Presuming you don't know JOHN MARTYN, whose album Solid Air came out in February, we'd like to reintroduce him via his newest (and seventh) LP...
It's called Inside Out (Island Records) and represents another progression for the young writer-guitarist-singer.
THE ENGLISMAN was introduced to American audiences mainly through his January tour with Traffic and Free.
You could call him a natural on guitar as he picked it up only six years ago at age 19 [sic] and cut an album a mere six months later.
He has since become fairly outspoken. For example: "I'm fed up with geezers who go on stage and can't play," he says. "Musicians should always be trying to open up the mind - progess, progress, progress. Not keep churning out formula singles which all sound the same."1
Such statements have a way of haunting people but so far Martyn has lived up to his own philosophy.
MY OWN FONDNESS of his jazzy, sometimes breezy style was reinforced when a couple of people to whom I loaned the Solid Air album (without fanfare or build-up) mentioned it by name as one they really liked.

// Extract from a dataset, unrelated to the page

formula  space group  system  functional  result
15R-SiC  R3m  Ir substituting for Si (site 2 of 5), 1 in 20  DFT (r2SCAN)  lattice constant a 3.096 Å; lattice constant c 37.94 Å; mean distance from the doped site to its 4 nearest neighbours 2.004 Å; change in volume per atom 1.570 %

There's a lot of folk and blues in his playing, which goes right along with his expressiveness and depth. As he says, "In my writing and singing, I try to make one word mean eight or nine things, to express several things at once and leave possibilities of interpretation wide open. And yet I'm trying to keep the emphasis on love and positive projections all the time. I don't mind being misinterpreted but I don't want to be misunderstood."
You really can't typecast his music; he has merged so much. But you've got to hear it to understand. Ask your record store man to play a sample of it for you; we think you'll be hooked.
1 Source as yet unknown, quote was also used for the Sunday's Child press kit.
This article was published in the Texas-based Abilene Reporter-News of Sunday, 18 November 1973 on page 24. At the time John was touring the US with Danny Thompson, promoting Inside Out.